In the RFC post on DwarfDebug below, find the sentence that begins "DWARF emission for all" and list every kind of entity whose emission it says is moved from DwarfDebug::beginModule() to DwarfDebug::endModule().
Supplied text Start Marker
[RFC][DwarfDebug] Fix and improve handling imported entities, types and static local in subprogram and lexical block scopes

chbessonova · February 17, 2023, 2:22pm

This RFC is to propose an approach to address issues of function-local entities emission and implement support of static variables and types scoped in a lexical (bracketed) block. I’ve made several attempts to address the problem [0][1] before I came up with the proposed solution, so put the history of this discussion into the RFC to have all relevant information to progress with the proposal.

The approach

This changes debug metadata: all local entities are now tracked by DISubprogram’s retainedNodes field. Previously they were in different fields of DICompileUnit. DICompileUnit can no longer track any local entity in its fields with the exception of retainedTypes – it has to persist because local scopes can be fully optimized out. This change allows removing several FIXMEs in the code. It also unifies and simplifies retrieving information about local entities scoped in a particular DISubprogram.
DWARF emission for all (not just function-local) global variables, types and imported declarations get moved from DwarfDebug::beginModule() to DwarfDebug::endModule(). For function-local entities we have to do this to place them into a proper subprogram tree (abstract or concrete): only by DwarfDebug::endModule() it is resolved whether a particular subprogram has an abstract sub-tree. Non function-local (i.e. global) entities handling are moved to endModule() mostly for the sake of unification (to handle all the entities in a single place). Global imported entities, however, also depend on all subprograms being created since they can refer to a function.
Supplied text End Marker
Recorded data Start Marker
DFT results

A neutral N interstitial in W2B (I4/mcm) (24-atom cell) was studied in PBEsol, where its electronic DOS in a window of about ±0.4 eV centered on the Fermi energy equals 0.514 states/eV per atom. When Ti2O3 (R-3c) is measured, the work function is 3.9 eV (single crystal, (10-12) face, UHV cleaved). The (0001) surface of corundum-type Ti2O3 (R-3c) (7.0 Å film) was studied in PBEsol, where its WF equals 3.1 eV. Within PBE, zinc metatitanate (Pna21) is found to have an average electron effective mass of 1.78 m_e. Neutral tantalum on the niobium site in MgTaNbO6 (P42nm) (supercell size: 36 atoms) was studied in r2SCAN, where its average outward displacement of the defect's nearest neighbors equals 0.001 Å and its maximum atomic displacement in the host lattice equals 0.004 Å. A (001)-oriented surface of CoAl6 (C2/m) (slab thickness = 19.0 Å) was studied in optB88-vdW, where its electronic DOS in a window of about ±0.2 eV centered on the Fermi energy equals 0.483 states/eV per atom. Neutral molybdenum on the niobium site in NbMoAl10 (R-3) (pure-element reservoirs, 48-atom supercell) was studied in SCAN (remark: doubtful: it includes the strain energy of another functional's geometry), where its defect formation energy equals 0.1 eV. HfZr2Ni3Al3 (Amm2) was studied in LDA (remark: doubtful: it includes the strain energy of another functional's geometry), where its enthalpy of formation equals -0.7 eV atom⁻¹. Mg2CdZn3S3Se3 (P31m) was studied in HSE06 (remark: doubtful: it includes the strain energy of another functional's geometry), where its MgZnSSe–CdZnSSe mixing energy (P3m1 endmembers as reference) equals -1.265 meV/atom. Al substituting for Sn in kesterite Cu2ZnSnSe4 (I-4) (1 in 4) was studied in PBE+D3(BJ) (remark: doubtful: it includes the strain energy of another functional's geometry), where its substitution energy E_sub equals -1.1 eV. In experiments on Bi2Te3 (R-3m), the ionisation energy is 5.3 eV (photoemission threshold). Within HSE06@PBE, a freestanding sheet of bismuth telluride (R-3m) (2-layer-thick film) is found to have an ionization energy of 5.1 eV. Within TPSS, BiCuSeO (P4/nmm) (remark: doubtful: it includes the strain energy of another functional's geometry) is found to have an enthalpy of formation of -0.7 eV atom⁻¹. Within LDA, the neutral hafnium vacancy in Ti2HfCN2 (P-3m1) (supercell size: 24 atoms) is found to have an average outward displacement of the defect's nearest neighbors of 0.081 Å and a maximum atomic displacement in the host lattice of 0.082 Å. Within PBE+D3(BJ), a freestanding sheet of indium monosulfide (P-6m2) (4-layer-thick film) is found to have an average nearest-neighbour interatomic distance of 2.529 Å, a vertical distance between the top and bottom atoms of 29.26 Å and an average interlayer distance d of 8.029 Å. MgHg3Ge2Se8 (C2) was studied in PET-OMat-S (machine-learned potential), where its enthalpy of formation equals -0.4 eV atom⁻¹. Within PBEsol, copper at the nickel position in hexagonal nickel(II) sulfide (8.33% Cu doping) is found to have an electronic DOS in a window of about ±0.4 eV centered on the Fermi energy of 0.688 states/eV per atom. Within PBEsol, arsenic at the silicon position in Cr3Si-type trimolybdenum silicide (1/8 substitution) (remark: doubtful: it includes the strain energy of another functional's geometry) is found to have a substitution energy E_sub of 1.1 eV. Within rev-vdW-DF2, PtNiTe2 (R3m) (under +1.5% of biaxial strain in the (0001) plane) is found to have an a of 3.939 Å and a c lattice constant of 19.34 Å. Within r2SCAN, a (11-20)-oriented surface of Mg3STe2 (P3m1) (slab thickness = 4.4 Å) is found to have a theoretical smallest direct gap of 3.205 eV. SnSi5C6 (P3m1) was studied in r2SCAN+D3(BJ), where its theoretical largest E_g near the Fermi energy equals 1.253 eV and its theoretical highest occupied to lowest unoccupied eigenvalue gap equals 1.253 eV. Sn2GeN4 (P21/m) was studied in PET-MAD-S 1.6+D3(BJ) (machine-learned potential), where its Hill shear modulus equals 40.62 GPa, its Young's modulus (Voigt–Reuss–Hill average) equals 111.1 GPa, its max. Γ phonon freq. (computed cell) equals 850.6 cm^-1, its Ge3N4–Sn3N4 mixing energy (P63/m endmembers as reference) equals 37.31 meV/atom, its ν (Hill average) equals 0.367 and its Vickers hardness H_V from an empirical formula equals 6.133 GPa. ordered Si0.5Ge2.5N4 (Cc) was studied in PBEsol, where its bulk modulus B equals 181 GPa. Within SevenNet-0 (machine-learned potential), ordered Zn0.5Cd0.5O (P-4m2) is found to have a bulk modulus B of 113 GPa. TiAuAg2 (P4/mmm) was studied in PBEsol, where its magnetic moment per atom equals 0.3 μB per atom. Within PBEsol, a (100)-oriented surface of Nb3B2 (P4/mbm) (slab thickness = 12.4 Å) is found to have an electronic DOS in a window of about ±0.2 eV centered on the Fermi energy of 0.520 states/eV per atom. Within MACE-MPA-0 (machine-learned potential), ordered Hf0.5Ti0.5VO4 (Pmmm) is found to have a Hill shear modulus of 84.83 GPa, a Young's modulus (Voigt–Reuss–Hill average) of 223.8 GPa and a max. Γ phonon freq. (computed cell) of 777.7 cm^-1. Pt3GeSi (Cmcm) was studied in r2SCAN, where its electronic DOS in a window of about ±0.4 eV centered on the Fermi energy equals 0.306 states/eV per atom. Within rSCAN, a (110)-oriented surface of silicon (Ia-3) (H-passivated thin film, t = 9.3 Å) is found to have an ionization energy of 4.7 eV. In experiments on HfO2 (monoclinic, P21/c), the formation enthalpy is -1145 kJ/mol. hafnium oxide (Pca21) was studied in RPBE (remark: doubtful: it includes the strain energy of another functional's geometry), where its enthalpy of formation equals -3.2 eV atom⁻¹. FeCoPtNi (P4mm) was studied in EAM (force field), where its Hill shear modulus equals 46.96 GPa, its Young's modulus (Voigt–Reuss–Hill average) equals 129.3 GPa, its elastic stiffness c11 equals 265.5 GPa, its elastic stiffness c12 equals 128.3 GPa, its elastic stiffness c13 equals 170.4 GPa and its elastic stiffness c33 equals 167.4 GPa. Within LDA, the (10-10) surface of CaMgS2 (R-3m) (6.7 Å film) is found to have a theoretical band gap of 1.8 eV. ordered Mg0.25Cd0.25Hg0.25Zn0.25Te (I-4) was studied in PBE+D3(BJ), where its enthalpy of formation equals -0.4 eV atom⁻¹. Within r2SCAN+D3(BJ), antimony at the selenium position (site 1 of 3) in ordered In0.75Ga0.25Te0.25Se0.75 (P3m1) (1/12 substitution) is found to have a net magnetic moment of the simulation cell (spin only) of 0.996 μ_B and a highest spin magnetic moment among all atomic sites of 0.174 μ_B.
Recorded data End Marker
» Answer box
The kinds of entity are global variables, types and imported declarations.